Formal languages have a knack of giving some output, and then later doing something completely different. For example, take the “Halting Problem“, but this is probably too theoretical to be of any relevance… so read on for something a bit more practical. We are going to go down the rabbit hole, to the ‘in-between’ space…

My interest was first piqued when I encountered the following annoyance – some websites would use transparent layers to prevent you from:

  1. Marking and copying text.
  2. Left-clicking on anything, including:
    1. images, to save them,
    2. just the website, to view its source -
  3. and so on and so forth…

Now I bet most intelligent readers would know how to pass these minor hurdles – but mostly just taking the steps is usually deterrent enough to prevent the next lazy guy from doing anything.
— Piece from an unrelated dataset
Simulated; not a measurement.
{"material": "amorphous SiO₂/largely crystalline HfO₂ with an oxide layer of 50% Be and 50% Tm", "family": "dipole layers between amorphous silica and largely crystalline hafnia", "design": {"dopant": "Be", "codopant": "Tm", "share": 50}, "added_cations_1e14_per_cm2": {"Be": 3.63, "Tm": 3.63}, "method": "Learned potentials made this structure. NEP89 quenched the two films, and PET-MAD relaxed them, and then, with every mass set to 25 u, melted the middle of the stack at 5000 K, held it at 3200 K for 4.5 ps, cooled it to 1400 K in 9 ps and then to 100 K, and relaxed it. r²SCAN in our DFT code at 500 eV (PAW, Γ point, dipole correction) then relaxed it for up to 12 steps, towards 0.12 eV/Å. Atoms tagged 0 stayed where the potentials put them, and those tagged 2 moved as one body. The undoped stacks' and crystalline oxides' values were calculated beforehand in our DFT code, with the same PAW files. A threshold shift is the vacuum step of a blank, which is the same stack with a layer of HfO₂, less this stack's. The learned potential is poor for open 4f shells, so it melted Lu in place of Tm, and only the DFT relaxation tells the two apart. There Tm is trivalent, with its 4f electrons held in the core, so their levels are left out of the gap.", "check_against_measurements": "This method missed its check: for six elements, differences between mean shifts were 0.32 V off, where 0.25 was allowed and predicting no change gives 0.44. That supports a large change's direction, and not its size. The other quantities are unchecked. No measured shift was compared for Be. No measured shift was compared for Tm.", "limits": "There is no silicon channel, gate metal or fixed charge, and the layer was put at the interface by hand. The potentials have no explicit long-range electrostatics. PET-MAD's energies favour large dipoles more than r²SCAN's do, so it probably exaggerates differences between layers. The slab's free faces can set its gap. The melt's height is fixed by an assumed volume for each oxide, which the added thickness mostly repeats.", "note": "This is one small glass. Its step scatters from glass to glass by 0.6 to 1.2 V, depending on the layer, so only the mean of many is a prediction. A state's shares are as our DFT code divides it among the atoms, and another division would give other shares.", "caution": "Some of these results are doubtful; see the notes after them.", "zero_of_the_shifts": "The blank only adds HfO₂ to HfO₂, which should shift nothing, yet its vacuum step lies 0.26 ± 0.05 V from that of the stack with no layer, for an unknown cause. So the zero of these shifts is unsure by about that much, and those from the blank were mostly more negative than the measured ones. This layer's mean shift is negative from the blank and positive from the stack with no layer, so the calculation doesn't show which way it moves a threshold.", "threshold_shift_of_all_cells_V": {"mean": -0.06, "standard_error": 0.083, "cells": 127, "mean_from_the_stack_with_no_layer": 0.203}, "r2SCAN": {"vacuum_step_hafnia_less_silica_eV": -1.031, "slab_gap_eV": 4.367, "highest_filled_state_shares": {"O": 0.94, "Si": 0.02, "Hf": 0.01, "Be": 0.01, "Tm": 0.01}, "lowest_empty_state_shares": {"O": 0.41, "Si": 0.0, "Hf": 0.59, "Be": 0.0, "Tm": 0.0}, "threshold_shift_V": 0.065, "largest_force_left_eV_per_angstrom": 0.118, "dopants": {"Be": {"effective_coordination_number": 3.08, "oxygen_bond_angstrom": 1.577, "share_of_its_oxygens_on_Si": 0.31, "share_of_its_oxygens_on_Hf": 0.69}, "Tm": {"effective_coordination_number": 5.05, "oxygen_bond_angstrom": 2.216, "share_of_its_oxygens_on_Si": 0.6, "share_of_its_oxygens_on_Hf": 0.55}}, "Si_O_Si_bridges": 40, "oxygens_on_one_Si": 17, "O_O_bonds": 0}, "HSE06_on_that_structure": {"vacuum_step_hafnia_less_silica_eV": -1.15, "slab_gap_eV": 5.432}, "structure_from_the_learned_potentials": {"cell_angstrom": [10.5, 10.5, 28.0], "elements": "O Si Si Si O O O Si O O O O O O O Si O O Si Si O O Si O O Si O O Si O Si O Si O Si O O O Si O O O O O Si Si O O O Si O O O O Si O O Si O O O O O Si O Si O Si Si Si O O O O Hf O O O Hf Hf O Hf O Hf Hf O O Hf O O O O Hf O O O O Hf Hf O O O Hf O O Hf O O O O Hf O Hf Hf O O Hf Hf Hf O O O O O O O O O Hf O O Hf Hf Hf Hf O O O O Hf O O O O O O Be Be Tm Tm Tm O O Be O O O Be O O O Tm", "tags": "000101011001010100111011011100010111100000010000100101010111101011000101121212111112222212121112122222221121222112121211212212111121221211222111111111111111111111", "positions_angstrom": [[7.743, 0.365, 5.557], [9.655, 6.299, 8.175], [7.18, 1.645, 6.432], [5.133, 7.115, 13.901], [1.966, 5.513, 5.759], [2.633, 3.717, 9.769], [10.245, 7.582, 7.39], [2.779, 9.604, 10.297], [0.804, 2.548, 11.36], [6.762, 8.245, 5.362], [7.498, 1.3, 8.01], [8.833, 1.533, 11.278], [8.402, 5.485, 7.525], [6.211, 4.038, 19.174], [0.429, 5.288, 8.097], [7.369, 2.259, 15.983], [3.124, 0.401, 6.783], [3.268, 7.054, 7.521], [1.129, 8.846, 13.002], [1.541, 6.093, 11.81], [4.867, 6.328, 9.683], [9.973, 4.476, 5.805], [4.124, 7.12, 10.873], [3.446, 0.554, 10.714], [5.882, 6.712, 7.35], [9.157, 5.414, 10.716], [5.91, 1.491, 11.373], [7.369, 10.233, 10.082], [1.796, 0.036, 7.653], [5.55, 1.588, 6.232], [4.544, 6.226, 8.108], [3.488, 2.637, 12.152], [3.195, 3.532, 8.2], [9.111, 6.666, 9.636], [5.991, 4.846, 15.613], [6.058, 5.873, 14.354], [8.24, 5.633, 11.99], [1.057, 1.199, 8.548], [6.973, 10.341, 8.559], [4.412, 6.795, 5.223], [4.245, 4.676, 7.725], [9.366, 8.758, 5.371], [4.045, 2.17, 8.308], [2.559, 6.706, 10.73], [7.913, 9.271, 5.951], [8.308, 4.665, 6.128], [7.144, 5.593, 5.324], [2.264, 9.379, 8.698], [0.208, 5.554, 11.194], [2.872, 6.86, 5.943], [5.365, 10.351, 8.201], [4.103, 8.687, 10.515], [7.734, 9.245, 7.6], [4.289, 0.758, 13.444], [6.051, 6.814, 5.738], [9.086, 4.021, 9.913], [7.751, 3.126, 6.102], [7.386, 0.691, 11.419], [8.818, 2.692, 16.559], [1.685, 9.344, 11.514], [1.326, 7.178, 12.99], [1.903, 3.441, 7.188], [5.803, 8.563, 14.17], [0.908, 4.65, 6.664], [10.156, 9.318, 13.358], [4.38, 1.214, 11.875], [0.64, 10.018, 6.682], [0.274, 8.526, 6.191], [4.538, 0.976, 7.35], [2.235, 3.383, 11.314], [1.712, 7.989, 5.553], [6.686, 3.382, 15.077], [4.38, 4.171, 15.266], [2.256, 5.664, 20.956], [9.928, 2.424, 18.573], [10.229, 2.169, 20.749], [3.772, 7.179, 14.825], [2.257, 9.164, 20.959], [1.985, 0.609, 17.357], [0.331, 5.576, 18.551], [2.445, 6.048, 17.659], [7.436, 5.558, 18.362], [7.52, 0.689, 15.518], [3.723, 9.163, 22.356], [6.387, 0.42, 21.254], [7.502, 2.171, 20.957], [4.975, 5.669, 20.772], [6.387, 7.418, 21.255], [8.994, 4.205, 18.767], [5.018, 0.417, 22.729], [0.946, 7.636, 18.986], [7.833, 3.92, 22.773], [10.041, 9.282, 18.405], [3.67, 3.725, 18.582], [9.174, 6.717, 18.044], [7.5, 9.17, 20.959], [3.314, 1.183, 15.86], [3.723, 2.163, 22.356], [8.98, 2.168, 22.337], [10.272, 7.419, 22.704], [7.831, 0.421, 22.772], [10.228, 5.668, 20.749], [3.722, 5.663, 22.354], [4.974, 9.169, 20.773], [0.959, 3.776, 19.181], [10.36, 3.299, 15.26], [2.575, 7.413, 22.773], [0.876, 0.35, 19.071], [2.575, 3.913, 22.772], [5.018, 7.415, 22.73], [1.143, 0.414, 21.237], [5.422, 5.459, 17.09], [3.498, 2.609, 14.487], [1.143, 3.913, 21.234], [0.697, 7.365, 15.734], [2.574, 0.413, 22.777], [4.962, 2.313, 18.725], [8.98, 5.667, 22.337], [9.346, 6.445, 15.868], [3.607, 0.73, 18.636], [10.273, 3.915, 22.705], [2.867, 9.073, 17.293], [10.27, 0.418, 22.705], [5.018, 3.917, 22.73], [6.304, 7.079, 19.108], [4.976, 2.17, 20.773], [6.105, 0.262, 19.159], [8.513, 8.952, 16.988], [4.482, 9.349, 18.683], [0.234, 4.983, 16.62], [2.257, 2.162, 20.958], [4.314, 5.628, 18.732], [1.142, 7.414, 21.234], [8.978, 9.168, 22.337], [7.22, 10.4, 17.431], [7.502, 5.669, 20.958], [7.604, 5.361, 16.356], [6.36, 1.975, 17.252], [7.833, 7.418, 22.771], [6.387, 3.919, 21.255], [10.228, 9.168, 20.749], [0.523, 9.803, 16.7], [0.728, 2.163, 16.992], [3.661, 7.552, 19.119], [7.383, 10.316, 12.702], [4.745, 6.85, 12.324], [8.63, 5.908, 13.411], [1.063, 8.84, 15.58], [8.206, 9.358, 14.238], [4.112, 9.542, 15.114], [2.266, 5.782, 15.554], [2.249, 4.699, 12.291], [9.977, 2.128, 13.782], [9.992, 2.033, 12.314], [2.005, 9.316, 14.346], [8.872, 0.54, 18.552], [9.538, 4.982, 14.388], [2.392, 7.646, 18.172], [1.842, 3.616, 14.794], [5.491, 9.442, 16.948], [8.493, 7.241, 14.27], [10.042, 2.239, 9.586]]}, "structure_after_r2SCAN": {"cell_angstrom": [10.5, 10.5, 28.0], "elements": "O Si Si Si O O O Si O O O O O O O Si O O Si Si O O Si O O Si O O Si O Si O Si O Si O O O Si O O O O O Si Si O O O Si O O O O Si O O Si O O O O O Si O Si O Si Si Si O O O O Hf O O O Hf Hf O Hf O Hf Hf O O Hf O O O O Hf O O O O Hf Hf O O O Hf O O Hf O O O O Hf O Hf Hf O O Hf Hf Hf O O O O O O O O O Hf O O Hf Hf Hf Hf O O O O Hf O O O O O O Be Be Tm Tm Tm O O Be O O O Be O O O Tm", "tags": "000101011001010100111011011100010111100000010000100101010111101011000101121212111112222212121112122222221121222112121211212212111121221211222111111111111111111111", "positions_angstrom": [[7.743, 0.365, 5.557], [9.655, 6.299, 8.175], [7.18, 1.645, 6.432], [5.163, 6.79, 13.766], [1.966, 5.513, 5.759], [2.632, 3.675, 9.763], [10.245, 7.582, 7.39], [2.77, 9.528, 10.276], [0.792, 2.418, 11.275], [6.762, 8.245, 5.362], [7.498, 1.3, 8.01], [8.811, 1.465, 11.221], [8.402, 5.485, 7.525], [6.244, 3.589, 18.946], [0.429, 5.288, 8.097], [7.357, 1.871, 15.782], [3.124, 0.401, 6.783], [3.268, 7.054, 7.521], [1.106, 8.684, 12.897], [1.5, 5.926, 11.68], [4.911, 6.295, 9.659], [9.973, 4.476, 5.805], [4.049, 6.974, 10.824], [3.482, 0.466, 10.596], [5.882, 6.712, 7.35], [9.102, 5.285, 10.618], [5.928, 1.434, 11.298], [7.391, 10.157, 10.058], [1.796, 0.036, 7.653], [5.55, 1.588, 6.232], [4.544, 6.226, 8.108], [3.479, 2.482, 12.094], [3.195, 3.532, 8.2], [9.12, 6.628, 9.646], [6.025, 4.496, 15.411], [6.099, 5.54, 14.165], [8.142, 5.378, 11.866], [1.057, 1.199, 8.548], [6.973, 10.341, 8.559], [4.412, 6.795, 5.223], [4.245, 4.676, 7.725], [9.366, 8.758, 5.371], [4.045, 2.17, 8.308], [2.507, 6.518, 10.57], [7.913, 9.271, 5.951], [8.308, 4.665, 6.128], [7.144, 5.593, 5.324], [2.264, 9.379, 8.698], [0.15, 5.343, 11.135], [2.872, 6.86, 5.943], [5.365, 10.351, 8.201], [4.039, 8.561, 10.576], [7.734, 9.245, 7.6], [4.314, 0.521, 13.287], [6.051, 6.814, 5.738], [9.022, 3.958, 9.718], [7.751, 3.126, 6.102], [7.387, 0.617, 11.391], [8.799, 2.313, 16.354], [1.653, 9.293, 11.457], [1.328, 7.038, 12.821], [1.903, 3.441, 7.188], [5.864, 8.234, 13.975], [0.908, 4.65, 6.664], [10.119, 9.089, 13.234], [4.405, 1.097, 11.765], [0.64, 10.018, 6.682], [0.274, 8.526, 6.191], [4.538, 0.976, 7.35], [2.22, 3.248, 11.279], [1.712, 7.989, 5.553], [6.623, 2.982, 14.888], [4.366, 3.918, 15.067], [2.298, 5.213, 20.725], [9.944, 1.989, 18.375], [10.271, 1.718, 20.518], [3.83, 6.889, 14.717], [2.298, 8.714, 20.728], [2.002, 0.187, 17.171], [0.379, 5.136, 18.325], [2.508, 5.62, 17.424], [7.476, 5.126, 18.144], [7.526, 0.302, 15.331], [3.764, 8.712, 22.125], [6.428, -0.031, 21.023], [7.544, 1.72, 20.726], [5.016, 5.218, 20.541], [6.428, 6.967, 21.024], [9.039, 3.783, 18.541], [5.059, -0.034, 22.498], [1.004, 7.195, 18.758], [7.874, 3.469, 22.542], [10.054, 8.83, 18.202], [3.696, 3.3, 18.338], [9.215, 6.304, 17.838], [7.541, 8.719, 20.728], [3.405, 0.829, 15.76], [3.764, 1.712, 22.125], [9.021, 1.717, 22.106], [10.313, 6.968, 22.473], [7.873, -0.03, 22.541], [10.269, 5.216, 20.518], [3.763, 5.212, 22.123], [5.016, 8.718, 20.542], [0.994, 3.335, 18.947], [10.379, 2.905, 15.104], [2.616, 6.962, 22.542], [0.906, -0.084, 18.87], [2.616, 3.462, 22.541], [5.059, 6.964, 22.498], [1.184, -0.038, 21.006], [5.492, 5.061, 16.908], [3.558, 2.265, 14.392], [1.184, 3.462, 21.003], [0.763, 6.965, 15.54], [2.616, -0.038, 22.546], [4.962, 1.877, 18.505], [9.021, 5.216, 22.106], [9.402, 6.071, 15.67], [3.621, 0.282, 18.466], [10.314, 3.464, 22.474], [2.907, 8.656, 17.054], [10.311, -0.033, 22.474], [5.059, 3.466, 22.5], [6.36, 6.651, 18.896], [5.017, 1.719, 20.542], [6.139, -0.18, 18.939], [8.532, 8.532, 16.762], [4.513, 8.917, 18.465], [0.285, 4.588, 16.401], [2.299, 1.711, 20.728], [4.343, 5.199, 18.516], [1.183, 6.963, 21.004], [9.02, 8.717, 22.106], [7.257, 9.996, 17.226], [7.543, 5.218, 20.726], [7.646, 4.958, 16.127], [6.359, 1.559, 17.047], [7.874, 6.967, 22.54], [6.428, 3.468, 21.024], [10.269, 8.717, 20.518], [0.542, 9.375, 16.54], [0.721, 1.72, 16.787], [3.697, 7.122, 18.896], [7.364, 10.209, 12.644], [4.655, 6.56, 12.235], [8.629, 5.548, 13.267], [1.146, 8.435, 15.454], [8.155, 9.004, 14.058], [4.156, 9.204, 14.97], [2.33, 5.366, 15.309], [2.214, 4.57, 12.26], [10.041, 1.727, 13.647], [10.042, 1.818, 12.19], [2.011, 9.061, 14.244], [8.902, 0.101, 18.35], [9.56, 4.6, 14.182], [2.438, 7.201, 17.939], [1.871, 3.19, 14.632], [5.537, 9.025, 16.741], [8.541, 6.882, 14.102], [9.944, 2.157, 9.486]]}, "notes_on_the_results": {"known_limit": "Where our DFT code holds a lanthanide's 4f shell in the core, it uses pslibrary's PAW files with an added f projector. That projector was set by agreement with VASP, so a repeat in VASP isn't wholly independent. "}, "run_times": ["melt and quench of 2 cells with the learned potential PET-MAD, 64 runs (162 atoms): 2,083 to 5,245 s each on 4 vCPUs (AMD EPYC, Intel Xeon).", "r²SCAN relaxation in our DFT code, 128 runs (162 atoms): 116 to 1,040 s each on 16 vCPUs (AMD EPYC, Intel Xeon).", "HSE06 single point in our DFT code, 4 runs (162 atoms): 441 to 1,067 s each on 16 vCPUs (AMD EPYC, Intel Xeon)."]}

So I was thinking, why not write a browser – or just a Firefox plugin, that will allow us to view just the top-level of any website?

This should be easy enough to do, but if it bothered enough sites (which it probably won’t), and they fought back, there would be a pretty standard escalation war. However, since the issue is not that major, I suspect it wouldn’t matter much.
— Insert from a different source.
Si₀.₇B₀.₃O₀.₄₁N₀.₉₆ and 4H-SiC(0001), with two interfaces", "formula": "B16C120H24N58O25Si158", "method": "Quenched from the melt with the learned potential PET-MAD, and partly relaxed in r²SCAN with the channel's inner planes held. The barriers use this stack's line-up, HSE06 edges for the channel, and dielectric-dependent PBE0 edges for the vibrating glass. The channel is two mirrored halves, whose backs are capped with hydrogen and face each other across a gap.", "check_against_measurements": {"summary": "Barriers for holes were compared with 18 photoemission values from three groups, mostly of simple oxides on GaN. A change of insulator within one group's values was 0.63 eV off, against 1.03 eV for predicting no change, but among the metal oxides alone it was hardly better than predicting no change. Barriers for electrons failed the same check (1.6 eV off, no better than no change), and oxynitrides, the interface's own dipole and the other properties are unchecked.", "properties": {"barrier for holes": {"bar": "missed, with an error in a change of 0.63 eV, where 0.5 was allowed and predicting no change gives 1.03", "least_change_taken_as_resolved": "0.65 eV"}}, "failed": {"barrier for electrons": "an error in a change of 1.63 eV, against a bar of 0.50 and 1.60 for predicting no change"}}, "known_limit": "Against 12 measured cases on GaN and SiC, ten of this method's conduction edges were within about 0.8 eV, as often high as low. MgO's was about 3 eV too low, and that of an oxide of Al and Ti 1.5 eV too high. So a change in the barrier for electrons between insulators was no better than predicting none.", "caveats": ["By our own rule, a cell is partly crystallised if its cations' strongest Bragg peak is over half a perfect crystal's. 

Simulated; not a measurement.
{"material": "amorphous Si₀.₉Zn₀.₁O₁.₉ on 4H-SiC", "family": "amorphous insulators on GaN and silicon carbide", "design": {"channel": "4H-SiC", "host": "Si", "guest": "Zn", "share": 0.1, "nitrogen": 0}, "what": "one periodic stack of amorphous Si₀.₉Zn₀.₁O₁.₉ and 4H-SiC(0001), with two interfaces", "formula": "Zn4C120H24O84Si154", "method": "Quenched from the melt with the learned potential PET-MAD, and partly relaxed in r²SCAN with the channel's inner planes held. The barriers use this stack's line-up, HSE06 edges for the channel, and dielectric-dependent PBE0 edges for the vibrating glass. The channel is two mirrored halves, whose backs are capped with hydrogen and face each other across a gap.", "check_against_measurements": {"summary": "Barriers for holes were compared with 18 photoemission values from three groups, mostly of simple oxides on GaN. A change of insulator within one group's values was 0.63 eV off, against 1.03 eV for predicting no change, but among the metal oxides alone it was hardly better than predicting no change. Barriers for electrons failed the same check (1.6 eV off, no better than no change), and oxynitrides, the interface's own dipole and the other properties are unchecked.", "properties": {"barrier for holes": {"bar": "missed, with an error in a change of 0.63 eV, where 0.5 was allowed and predicting no change gives 1.03", "least_change_taken_as_resolved": "0.65 eV"}}, "failed": {"barrier for electrons": "an error in a change of 1.63 eV, against a bar of 0.50 and 1.60 for predicting no change"}}, "known_limit": "Against 12 measured cases on GaN and SiC, ten of this method's conduction edges were within about 0.8 eV, as often high as low. MgO's was about 3 eV too low, and that of an oxide of Al and Ti 1.5 eV too high. So a change in the barrier for electrons between insulators was no better than predicting none.", "caveats": ["By our own rule, a cell is partly crystallised if its cations' strongest Bragg peak is over half a perfect crystal's. Glassy ones have 0.15 to 0.4 of it, and some lie between.", "The hybrid's gaps of these glasses can miss those of real films by about 2 eV either way. Silica's is 9.9 eV against a measured 8.9 (Afanas'ev and Stesmans, 2000), and MgO's barriers on GaN are 2.3 eV for holes and 0.1 for electrons, against a measured 1.2 and 2.8 (Supardan and colleagues, 2019)."], "against_photoemission": "This very pair wasn't compared. In the check's SiO₂ on 4H-SiC, the insulator's conduction edge over the channel's valence edge is 0.13 eV above one group's measured value, and the barrier for holes is 0.88 eV above one group's measured value. This design may miss by another amount.", "quench_ps": 13.8, "partly_crystallised": false, "strongest_bragg_peak_of_the_cations": 0.193, "barriers_ev": {"electrons": 2.144, "holes": 3.623}, "r2scan_gap_at_one_k_point_ev": 2.202, "largest_force_left_ev_angstrom": 0.069, "structure_from_learned_potential": {"lattice_angstrom": [[9.228, 5.328, 0.0], [-9.228, 5.328, 0.0], [0.0, 0.0, 46.068]], "sites_fractional": [["Si", 0.0037, 0.506, 0.5932], ["Si", 0.1706, 0.8371, 0.5942], ["Si", 0.9984, 0.0064, 0.5948], ["Si", 0.1694, 0.3428, 0.5974], ["Si", 0.3336, 0.6741, 0.5956], ["Si", 0.3324, 0.167, 0.5966], ["Si", 0.507, 0.5063, 0.5971], ["Si", 0.6714, 0.8473, 0.5946], ["Si", 0.5029, 0.0071, 0.5963], ["Si", 0.6665, 0.3363, 0.5949], ["Si", 0.8363, 0.6716, 0.5877], ["Si", 0.8358, 0.173, 0.5949], ["C", 0.169, 0.6716, 0.5796], ["C", 0.334, 0.0038, 0.5814], ["C", 0.1675, 0.1727, 0.5831], ["C", 0.3387, 0.5066, 0.5834], ["C", 0.5012, 0.8376, 0.5819], ["C", 0.4981, 0.3368, 0.5823], ["C", 0.6693, 0.6739, 0.5819], ["C", 0.8363, 0.0063, 0.5798], ["C", 0.6684, 0.1714, 0.5804], ["C", 0.8354, 0.5045, 0.5805], ["C", 0.0034, 0.8397, 0.5815], ["C", 0.0046, 0.3398, 0.5813], ["Si", 0.1678, 0.6676, 0.5396], ["Si", 0.3342, 0.0011, 0.5406], ["Si", 0.1668, 0.1685, 0.5411], ["Si", 0.334, 0.5007, 0.5413], ["Si", 0.5001, 0.8345, 0.5407], ["Si", 0.4986, 0.333, 0.541], ["Si", 0.6661, 0.6675, 0.5398], ["Si", 0.8336, 0.0015, 0.5398], ["Si", 0.6664, 0.1669, 0.5404], ["Si", 0.8335, 0.4999, 0.5392], ["Si", 0.0011, 0.8348, 0.5395], ["Si", 0.0011, 0.3341, 0.5404], ["C", 0.1667, 0.5, 0.5267], ["C", 0.3333, 0.8333, 0.5267], ["C", 0.1667, 1.0, 0.5267], ["C", 0.3333, 0.3333, 0.5267], ["C", 0.5, 0.6667, 0.5267], ["C", 0.5, 0.1667, 0.5267], ["C", 0.6667, 0.5, 0.5267], ["C", 0.8333, 0.8333, 0.5267], ["C", 0.6667, 1.0, 0.5267], ["C", 0.8333, 0.3333, 0.5267], ["C", 0.0, 0.6667, 0.5267], ["C", 0.0, 0.1667, 0.5267], ["Si", 0.1667, 0.5, 0.4856], ["Si", 0.3333, 0.8333, 0.4856], ["Si", 0.1667, 1.0, 0.4856], ["Si", 0.3333, 0.3333, 0.4856], ["Si", 0.5, 0.6667, 0.4856], ["Si", 0.5, 0.1667, 0.4856], ["Si", 0.6667, 0.5, 0.4856], ["Si", 0.8333, 0.8333, 0.4856], ["Si", 0.6667, 1.0, 0.4856], ["Si", 0.8333, 0.3333, 0.4856], ["Si", 0.0, 0.6667, 0.4856], ["Si", 0.0, 0.1667, 0.4856], ["C", 0.1667, 0.6667, 0.4719], ["C", 0.3333, 0.0,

Now comes the more interesting part. Unlike preventing someone from copying text, html (plus any ‘sub-languages’ it may use) may be used to display one thing, and to be read like a different thing altogether. The most common example is with spam – displaying image spam instead of text. When that was countered by spam filters, animated gif files were used. Now you have it – your escalation war, par excellence. This property of html was also used by honeypots to filter comment-spam, as described in securiteam. In this the securiteam blog post by Aviram, the beginning of another escalation war is described. There are many more examples of this property of html.

All of these examples come from html’s basic ability to specify what do display, and being able to seem to display completely different things. There are actually two parsers at work here – one is the ‘filter’ – its goal is to filter out some ‘bad’ html, and the other is a bit more complicated – it is the person reading the browser’s output (it may be considered to be the ‘browser + person’ parser) . These two parsers operate on completely different levels of html. Now, I would like to point out that having to parsers reading the same language is a common insecurity pattern. HTML has a huge space between what is expressible, and what is visible. In that space – danger lies.
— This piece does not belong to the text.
is 1.72 eV. Made ten times faster both ways, it raises the growth a few cycles later from 0.069 to 0.24, the most of 35 tried that pile up no residue. Over the last 20 of 200 more cycles the mean growth is 0.24 with that haste, and 0.069 without."}}, "rev-vdW-DF2, if every adsorbate crowds every other": {"50 °C": "no growth of CoSi, with solid SiC favoured", "75 to 100 °C": "no growth of CoSi, with solid C favoured", "125 to 575 °C": "no growth of CoSi", "600 to 650 °C": "no growth of CoSi; the precursor by itself deposits more if its residues can form Co3C (which is unstable to its elements at 300 °C, and so stands for an impure film)"}, "rev-vdW-DF2, if a metal atom can join or leave the film with one halogen, as at a kink": {"50 °C": "no growth of CoSi, with solid C favoured", "75 °C": "no growth of CoSi, with solid SiC favoured", "100 to 175 °C": "self-limited growth, off the film's composition, with solid SiC favoured", "200 to 225 °C": "self-limited growth, off the film's composition", "250 to 300 °C": "self-limited growth, off the film's composition, with solid C favoured", "325 to 400 °C": "unlimited growth, off the film's composition, with solid C favoured", "425 °C": "unlimited growth, off the film's composition, with solid C favoured; a dose converts or removes nearly all of the main solid within reach, so the amounts may depend on that assumed depth", "450 to 650 °C": "unlimited growth, off the film's composition, with solid C favoured; a dose converts or removes nearly all of the main solid within reach, so the amounts may depend on that assumed depth; the precursor by itself deposits more if its residues can form Co3C (which is unstable to its elements at 300 °C, and so stands for an impure film)"}}, "one_simulated_cycle": {"about": "Cycle 3 of rev-vdW-DF2's simulation at 200 °C, on each nm². Only the largest amounts are given.", "doses": [{"dose": "Co(CH2CHCH2)(CO)3", "gases_given_off_less_taken_up": {"CO(g)": 25, "Co(CH2CHCH2)(CO)3(g)": -8.4, "H2(g)": 3.4, "CH3CHCH2(g)": 1.7, "C2H4(g)": 0.6, "C2H2(g)": 0.2}, "left_after_its_purge": {"SiCH2CHCH2*": 2.5, "Si*": 2.5, "CH2CHC*": 2.0, "C2*": 1.5, "Co(CH2CHCH)*": 0.93}, "change_in_solids": {"CoSi(s)": 5.6, "CoSi2(s)": 1.9}}, {"dose": "SiH2I2", "gases_given_off_less_taken_up": {"SiH2I2(g)": -19000, "H2(g)": 19000, "SiI2(g)": 19000, "SiI4(g)": 16, "CH3CHCH2(g)": 4.6, "C2H4(g)": 2.0, "CH4(g)": 0.77}, "left_after_its_purge": {"Si*": 14, "C2*": 0.36}, "change_in_solids": {"CoSi2(s)": 6.5, "CoSi(s)": -5.6}}]}, "simulated_window_up_to_400_°C": {"rev-vdW-DF2": "none", "r²SCAN+rVV10": "none", "optB88-vdW": "none", "RPBE": "none", "agreement": "No functional has one.", "rev-vdW-DF2, if every adsorbate crowds every other": "none", "rev-vdW-DF2, if a metal atom can join or leave the film with one halogen, as at a kink": "none", "self-limited growth, without the window's other conditions": {"rev-vdW-DF2": "100 to 300 °C", "r²SCAN+rVV10": "125 to 400 °C", "optB88-vdW": "100 to 225 °C", "RPBE": "200 to 225 and 375 to 400 °C"}}}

As another, simpler example, consider phishing sites. These are common enough nowadays. How does your browser decide if the site you are looking at is actually a phishing site? Among other things – reading the code behind the site. However, this code can point to something completely different then what is being displayed. In this ‘invisible’ space – any misleading code can live. In that way, the spammer may pretend to be a legitimate site for the filter, but your run-of-the-mill phishing site for the human viewer. This misleading code in the ‘invisible space’ may be used to good – like a honeypot against some comment-spammer, or it may be used for different purposes – by the spammer himself.

Now comes the interesting part. The “what to do part”. For now let me just describe it theoretically, and later work on its practicality. I suggest using a ‘visibility browser’. This browser will use some popular browser (Internet Explorer, Firefox, Safari, Opera, etc.. ) as its lower level. This lower level browser will render the website to some buffer, instead of the screen. Now, our ‘visibility browser’ will OCR all of the visible rendered data, and restructure it as valid HTML. This ‘purified’ html may now be used to filter any ‘bad’ sites – whichever criterion you would like to use for ‘bad’.

I know, I know, this is not practical, it is computationally intensive etc etc… However, it does present a method to close down that nagging ‘space’, this place between readability and visibility, where bad code lies. I also know that the ‘visible browser’ itself may be targeted, and probably quite easily. Those attacks will have to rely on implementation faults of the software, or some other flaw, as yet un-thought-of. We all know there will always be bugs. But it seems to me that the ‘visibility browser’ does close, or at least cover for a time, one nagging design flaw.